In the 19th century travel beyond Barnstable was mostly on foot and through what most saw as an inhospitable environment. This was the period when Henry David Thoreau visited and saw beyond the harsh economies and beaches strewn with shipwrecks. Thoreau saw an area we now call the Great Beach of Cape Cod.

The beaches on the Outer Cape that Thoreau explored have long since eroded but the remarkable landscape can still be enjoyed.

Today one of major attractions on Cape Cod is the National Seashore beaches from Nauset Beach in Orleans to the dunes of Province Lands in Provincetown. This is a continuous stretch of 44-miles of white sand beaches. And arguably the best on the east coast of America.

The Cape Cod National Seashore is a protected area that includes not only these beaches but nature trails, salt marshes, swamps, freshwater ponds, and some great hiking and biking paths. In short an ideal place to take a Cape Cod Vacation.

And I have, many times. Mostly with family, but sometimes out of season and on my own.

The ocean beaches on the Cape are colder than on the bay side. The Atlantic and sand bars make for challenging swimming and families keep kids in eyesight at all times. But it has marvelous sand, and the chance to see seals while eating your picnic.

The Cape Cod beaches are all my favorites. But I do have a special few I’ll share.

Nauset Beach in Orleans is great for long walks and watching out for seals. In the summer the sands get hot, and in winter it sees fierce storms and changes its character. Coastguard Beach is where many consider the Great Beach of Thoreau to begin and is a short bike ride from the Cape Cod National Seashore Visitor Center in Eastham – this beach is popular so get there early. Henry Beston wrote his famous “Outermost House” not far from this beach.
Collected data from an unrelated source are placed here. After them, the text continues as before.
First-principles data

compound  case  method  remark  thermochemical threshold at 0 K [eV]
gas-phase ion-pair formation e⁻ + Hdmap → (CH3)2NCH2CHCH3⁺ (rearranged) + OH⁻ + e⁻  parent molecule: 1-dimethylamino-2-propanol  CCSD(T)//ωB97X-D3(BJ)  not checked against measurements  7.14
gas-phase dissociative electron attachment e⁻ + SiMe2Cl2 → SiMeCl2⁻ + CH3  -  ωB97M-V//ωB97X-D3(BJ)  not checked against measurements  1.77
formation of the SiI⁺/F⁻ ion pair in electron collisions with free SiFI molecules  -  B2GP-PLYP-D3(BJ)//ωB97X-D3(BJ)  not checked against measurements  9.88
formation of the NbFCl3⁺/F⁻ ion pair in electron collisions with free NbF2Cl3 molecules  -  PBE0-D3(BJ)//ωB97X-D3(BJ)  not checked against measurements  9.28
gas-phase dissociative electron attachment e⁻ + SiMe3(NCO) → SiMe2(NCO) + CH3⁻  -  B2GP-PLYP-D3(BJ)//ωB97X-D3(BJ)  not checked against measurements  3.94
gas-phase dissociative ionization e⁻ + AlCpCl2 → AlCpCl⁺ + Cl + 2 e⁻  -  ωB97M-V//ωB97X-D3(BJ)  not checked against measurements  10.69
gas-phase dissociative ionization e⁻ + InMe3(py) → InMe2(py) + CH3⁺ + 2 e⁻  py: pyridine  ωB97M-V//ωB97X-D3(BJ)  not checked against measurements  12.59
the gas-phase dissociative electron attachment e⁻ + PH2(NHMe) → PH2 + NHMe⁻  -  PBE0-D3(BJ)//ωB97X-D3(BJ)  not checked against measurements  2.67
gas-phase dissociative ionization e⁻ + SiMe3(vinyl) → SiMe3 + C2H3⁺ + 2 e⁻  -  r²SCAN-D4//ωB97X-D3(BJ)  not checked against measurements  12.71
gas-phase dissociative electron attachment e⁻ + InMe(iBu) → InMe + iBu⁻  -  PBE0-D3(BJ)//ωB97X-D3(BJ)  not checked against measurements  1.03
electron-induced fragmentation of a free Au(C2H4) molecule into a singly charged gold cation, neutral C2H4 and 2 outgoing electrons  -  r²SCAN-D4//ωB97X-D3(BJ)  not checked against measurements  10.41
gas-phase electron-impact dissociative ionization WCl3Br + e⁻ → Cl⁺ + WCl2Br + 2e⁻  -  PBE0-D3(BJ)//ωB97X-D3(BJ)  not checked against measurements  16.84
gas-phase dissociative ionization e⁻ + SiH3(vinyl) → SiH3⁺ + C2H3 + 2 e⁻  -  ωB97M-V//ωB97X-D3(BJ)  not checked against measurements  12.10
gas-phase dissociative electron attachment e⁻ + Se(NEtMe)(OH) → Se(NEtMe) + OH⁻  -  PBE0-D3(BJ)//ωB97X-D3(BJ)  not checked against measurements  0.91
gas-phase dissociative ionization e⁻ + AlF3(NCMe) → AlF2(NCMe)⁺ + F + 2 e⁻  NCMe: acetonitrile  r²SCAN-D4//ωB97X-D3(BJ)  not checked against measurements  12.90
electron-impact cracking of HfCl(NH3) gas to HfCl⁺ + NH3 + 2e⁻  -  r²SCAN-D4//ωB97X-D3(BJ)  not checked against measurements  8.02
gas-phase electron-impact dissociative ionization InBrI + e⁻ → Br⁺ + InI + 2e⁻  -  PBE0-D3(BJ)//ωB97X-D3(BJ)  not checked against measurements  13.39
gas-phase dissociative electron attachment e⁻ + EtCp → C7H8 (SMILES CCC1=CC=C[C]1) + H⁻  parent molecule: ethylcyclopentadienyl radical  r²SCAN-D4//ωB97X-D3(BJ)  not checked against measurements  4.02
the gas-phase dissociative electron attachment e⁻ + GeF4(SMe2) → GeF4⁻ + Me2S  -  r²SCAN-D4//ωB97X-D3(BJ)  not checked against measurements  -0.97
gas-phase electron-impact dissociative ionization AsHF2 + e⁻ → F⁺ + AsHF + 2e⁻  -  PBE0-D3(BJ)//ωB97X-D3(BJ)  not checked against measurements  21.92
the gas-phase dissociative ionization e⁻ + Te(SiH3) → Te⁺ + SiH3 + 2 e⁻  -  ωB97M-V//ωB97X-D3(BJ)  not checked against measurements  11.68
gas-phase dissociative ionization e⁻ + isoprene → CH2CHC(CH2)2⁺ (rearranged) + H + 2 e⁻  parent molecule: 2-methyl-1,3-butadiene  PBE0-D3(BJ)//ωB97X-D3(BJ)  -  11.51
reaction CF3(g) + e⁻ → CF2(g) + F⁻(g)  -  r²SCAN-D4//ωB97X-D3(BJ)  not checked against measurements  0.69
gas-phase dissociative ionization e⁻ + InMe2(Me-amd) → InMe2⁺ + Me-amd + 2 e⁻  Me-amd: N,N'-dimethylacetamidinato  r²SCAN-D4//ωB97X-D3(BJ)  not checked against measurements  9.29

Simulation summary

According to r²SCAN+rVV10, orthorhombic Pt3Fr2S4 (#69) has a nearest neighbours (Pt–S) of 2.36 Å and a nearest neighbours (Fr–S) of 3.71 Å. According to r2SCAN, tetragonal Au3VTi4 (#123) has a reflectance (450 nm) of 51 %, a reflectance (550 nm) of 52 %, a reflectance (633 nm) of 55 % and a reflectance (650 nm) of 56 %. According to r2SCAN, tetragonal Ag2CuY3 (#123) has an interband ε2 (3 eV) of 5.6 and an interband ε2 (5 eV) of 6.4. According to r2SCAN, tetragonal Sc2IO6 (#136) has a states at the Fermi level per eV per atom of its element (Sc 3d) of 0.20, a states at the Fermi level per eV per atom of its element (I 5p) of 0.017 and a states at the Fermi level per eV per atom of its element (O 2p) of 0.28.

| Crystal | Space group | Theory | Theoretical Eg [eV] |
|---|---|---|---|
| Cs2SbICl5 | #123 | HSEsol | 0.9 |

crystal, space group, method, volume [Å³ per atom]
Au₃W₂P₅, Pmn2₁, r²SCAN+rVV10, 15.9
Pd₇H₅, Immm, r²SCAN, 9.7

{"compound": "reaction Mo((CH3)3CN)2(N(CH3)2)2* → Mo((CH3)3CN)2(CH3NCH2)(N(CH3)2)* + H* on Mo(110) precovered with 9.1 NH per nm²", "system": "1.75 nm² surface supercell", "method": "optB88-vdW//rev-vdW-DF2", "remark": "the same calculation in rev-vdW-DF2 missed its lab check on clean surfaces' barriers; the layer rearranges into a higher form than its reference, and a lower one may exist", "energy of the transition state relative to the gas-phase reactant [eV]": -0.24}
{"compound": "dissociation of adsorbed RhCl(PF3)2 to adsorbed RhCl(PF3) and PF3 on the Rh(111) surface with C2H5 preadsorbed at a coverage of 5.1 nm⁻²", "system": "1.57 nm² surface supercell", "method": "RPBE//rev-vdW-DF2", "energy of the transition state relative to the gas-phase reactant [eV]": 1.43, "energy of the transition state less that on the clean surface, both relative to the gas [eV]": 2.83}
{"compound": "the reaction Ru(PhEt)(chd)* → Ru(cyclo[C(CHCH3)CHCHCHCHCH])(chd)* + H* on Ru(0001) precovered with 3.8 NH per nm²", "system": "1.59 nm² cell, PhEt: ethylbenzene, chd: 1,3-cyclohexadiene", "method": "optB88-vdW//rev-vdW-DF2", "remark": "the same calculation in rev-vdW-DF2 missed its lab check on clean surfaces' barriers; any barrier to entering the layer is left out", "energy of the transition state relative to the gas-phase reactant [eV]": -0.74}
{"compound": "the reaction TiI4* → TiI3* + I* on Si-terminated C54-TiSi2(111) precovered with 8.8 Si per nm²", "system": "1.36 nm² cell", "method": "RPBE//rev-vdW-DF2", "energy of the transition state relative to the gas-phase reactant [eV]": 0.71}
{"compound": "reaction Ni(iPr-amd)2* → Ni(CH3CH(CH2)NC(CH3)NCH(CH3)CH3)(iPr-amd)* + H* on Al/Ni-terminated NiAl(110) precovered with 21.9 Ni per nm²", "system": "1.64 nm² cell, iPr-amd: N,N'-diisopropylacetamidinate", "method": "RPBE//rev-vdW-DF2", "remark": "the barrier may be far too high, as the path may not begin at the reactant's lowest pose", "energy of the transition state relative to the gas-phase reactant [eV]": 0.80}
{"compound": "the reaction Ir(MeCp)(chd)* → Ir(chd)* + (MeCp)* on Ir(111) precovered with 1.2 (MeCp) per nm²", "system": "1.61 nm² cell, chd: 1,3-cyclohexadiene", "method": "rev-vdW-DF2", "remark": "this method missed its lab check on clean surfaces' barriers; the path may rise further; any barrier to entering the layer is left out; only an estimate, as no saddle converged", "energy of the transition state relative to the gas-phase reactant [eV]": 0.04}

Further up the Outer Beach in Eastham are Nauset Light Beach with its beautiful lighthouse and imposing sand cliffs – again great for walks – and the last in Eastham is Marconi Beach – so named after the inventor who built a historical radio station here and transmitted the first transatlantic message to England. Today Marconi Beach has a historical site to explore and wonderful beaches to relax and enjoy and stroll.

Wellfleet has a number of great beaches but Truro has the delightful Head of the Meadow Beach. This beach has a large campsite close by and I remember walking down one night many years ago and laying on the beach near the dunes listening to the waves crashing and staring up at one of the most wonderous views of our Milky Way Galaxy I’ve ever experienced.
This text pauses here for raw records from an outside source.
DFT results

[LDA] Al1 P3 Sc2 [P-6m2], under 5 GPa pressure: density of states N(E) averaged over approximately EF ± 0.2 eV = 0.192 states/eV per atom
[RPBE] C1 S1 Tl2 V1 [P-6m2]: density of states N(E) averaged over approximately EF ± 0.2 eV = 0.514 states/eV per atom, degree of spin polarisation around EF = 73.84 %, largest atomic spin magnetic moment = 1.040 μB
[r²SCAN] Co1 In1 Mn1 Nb1 [F-43m]: DOS(EF) = 0.063 states/eV per atom
[GGA-PBE] Al8 Mn4 Tm1 [I4/mmm]: lattice parameter a = 8.805 Å, unit-cell parameter c = 5.018 Å
[GGA-PBE] Cd2 S1 Se2 Zn1 [Imm2]: formation energy from the elements = -0.6 eV atom⁻¹
[vdW-DF-C09] Na2InScF6 [Fm-3m]: reciprocal of the direction-averaged inverse hole effective mass = 0.953 m0
[GGA-PBEsol] Au2 Ti1 [I4/mmm], under biaxial strain of +1.6% in the (001) plane, other dimensions fixed: magnetic moment = 0.1 μ_B/atom
[GGA-PBE] WS2, sheet: mean 2D Young's modulus = 139.0 N/m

Simulation summary

According to DFT (PBEsol), AgYF4 (P4/mmm) has a second-order elastic constant C33 of 123.7 GPa, a second-order elastic constant C44 of 16.72 GPa, a median ħω of optical transitions of 11.10 eV, a Poisson's ratio (Voigt–Reuss–Hill average) of 0.349, a longitudinal wave velocity of the polycrystalline aggregate of 4.845 km/s and an isotropic aggregate V_S of 2.331 km/s.

At the hybrid DFT (HSE06) level, Sr3GeO4 (Amm2) shows a formation energy from the elements of -2.4 eV/atom.

According to hybrid DFT (HSE06), NbIrCo2 (P4/mmm) (-0.8% biaxial strain in the (110) plane) has a minimum optical phonon frequency ω_min at the Γ point (imaginary modes negative) of 161.8 1/cm.

According to hybrid DFT (HSE06), Zn2MgSe2Te (P3m1) has a theoretical band gap of 1.4 eV.

According to DFT (r2SCAN), Fe2GaV (P4/mmm) has a density of states within about 0.2 eV of the Fermi energy of 0.146 states/eV per atom.

According to LDA+U, CoBaSiO6 (P312) (at the lattice parameters of BaIrSiO6) has a largest local magnetic moment (spin contribution) of 1.765 μ_B.

At the DFT (r2SCAN) level, AuPtY2 (P4/mmm) (remark: doubtful) shows a density of states within about 0.2 eV of the Fermi energy of 0.657 states/eV per atom and a ⟨v_F⟩ of 5.818 10⁵ m/s.

At the DFT (PBEsol) level, CrV3 (P4/mmm) shows a density of states within about 0.2 eV of the Fermi energy of 1.410 states/eV per atom and a ⟨v_F⟩ of 3.787 10⁵ m/s.

According to r2SCAN+D3(BJ), N (C2/c) (at 6 gigapascals) has an average volume per atom of 13 Å3/atom.

According to hybrid DFT (HSE06), Ti2RuMoN2 (Imm2) has an average volume per atom of 11 Å3/atom.

According to DFT (r2SCAN), Ga2In2Y (I4/mmm) (remark: without LO-TO splitting) has a highest Γ-point phonon frequency of 190 1/cm.

According to MS-B86bl, AlAgNiCo (Pmm2) has a formation energy from the elements of 0.0 eV/atom.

The dunes of Province Lands create some remarkable memories and Race Point Beach. On a summer’s afternoon you can watch the fishing boats catching bass and the whale watching cruise ships heading out to nearby Stellwagen Bank. There is a beautiful lighthouse located close to the beach, and the interior area includes the Province Lands Visitor Center and plenty of walking and bike paths, although the paths are shared so watch out!
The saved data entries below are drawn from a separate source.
First-principles data

AgPdAs₂O₇ in C2 by r2SCAN meta-GGA → average volume per atom 12.9 Å3/atom
dinickel germanide in P2₁/m by r2SCAN meta-GGA → average volume per atom 12.0 Å3/atom
Mg₂NiAuN in P4/mmm by r2SCAN meta-GGA → average volume per atom 13.7 Å3/atom
RbAgMgS₂ in Cmme by r²SCAN+rVV10 → average volume per atom 25.3 Å3/atom
La₂ScIn in P2₁/m by r2SCAN meta-GGA → average volume per atom 30.8 Å3/atom
La5Cu in P4/mmm by r2SCAN meta-GGA → average volume per atom 33.4 Å3/atom
SrInSi in C2/m by r2SCAN meta-GGA → average volume per atom 26.4 Å3/atom
Ca₅Rh in C2/m by r2SCAN meta-GGA → average volume per atom 34.6 Å3/atom
TlAg3MnSe4 in P-43m by r²SCAN+rVV10 → average volume per atom 27.0 Å3/atom
Rb₂CuClF₃ in Aea2 by r2SCAN meta-GGA → average volume per atom 20.7 Å3/atom
Ba₅Ag₂Zn₅ in C2/m by r2SCAN meta-GGA → average volume per atom 32.8 Å3/atom
LiZn₂Mn₃O₈ in C2/m by r²SCAN+U → average volume per atom 10.0 Å3/atom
Simulation summary

## CaAuAlSi2 in I-4m2
LAK results
density of states within about 0.2 eV of the Fermi level: 0.185 states/eV per atom

## La2Ag2O5 in C2/m, under an applied pressure of 2 GPa
HSE12s results
volume: 15 Å³/atom

## AuSiAs in R3m, +1.5% uniaxial strain along [11-20]
HSE results
calculated band gap: 1.3 eV

## CoV in Pm-3m
HSE results
volume: 12 Å³/atom

## BeCd3Te4 in Amm2
r²SCAN results
calculated smallest direct gap: 1.472 eV

## Ba2Mg2TeSe3 in Pm
LDA results
hole mass (harmonic mean over directions): 0.290 m_e
energy of mixing from BaMgTe2 and BaMgSe2 in the R3m structure: 8.060 meV/atom

## Ge3Sb2SeTe5 in R3m
r²SCAN+rVV10 results
lowest optical phonon at the zone centre (negative if imaginary): 26.45 cm⁻¹

## CSi3 in P3m1
WC results
density of states within about 0.2 eV of the Fermi level: 0.206 states/eV per atom
mean Fermi velocity: 5.063 10⁵ m/s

DFT results

MgB2SeS3 in Cm, #8; HSE06 (remark: doubtful: it includes the strain energy of another functional's geometry); E_mix (ref. MgB2S4 and MgB2Se4, both I4/m) 3.152 meV per atom
MgB2Se3S in Cm, #8; B3LYP+SOC (remark: doubtful: it includes the strain energy of another functional's geometry); E_mix (ref. MgB2S4 and MgB2Se4, both I4/m) 3.963 meV per atom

formula & symmetry & theory & atomic volume [A^3/atom] \\
\hline
tetragonal RbNaTa$_2$O$_6$ & P4/mmm & r²SCAN & 12.7 \\
cubic K$_3$BiO$_3$ & P2$_1$3 & r²SCAN & 21.0 \\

I’ve skipped over many great beaches for visiting and swimming but its time to end this post for today.

I’ll revisit Cape Cod in other posts but my travels take me on to other places now and so come back and visit and discover where they take me… and you.

Jack


Responses

  1. Love those Cape Cod beaches. I enjoy the national seashore beaches as well but there are some nice Bay beaches as well, which are warmer, and when the tide is out you can walk a long way out.

    Great for kids.

    These include Skaket Beach in Orleans, Great Hollow Beach in Truro, and Sandy Neck Beach in Sandwich.

    Hansen

  2. Thanks Jack for putting my site on your blogroll. I like your stories so far so please keep up the good work and bring us those quiet places in New England that mean so much to us all, and make this a special part of the world to live in and visit.

    Cliff

  3. There are so many beaches to love on the Cape especially the ones you mentioned on the National Seashore. We enjoy those along the sound along Harwich and Dennis as being family oriented and safe ocean beaches.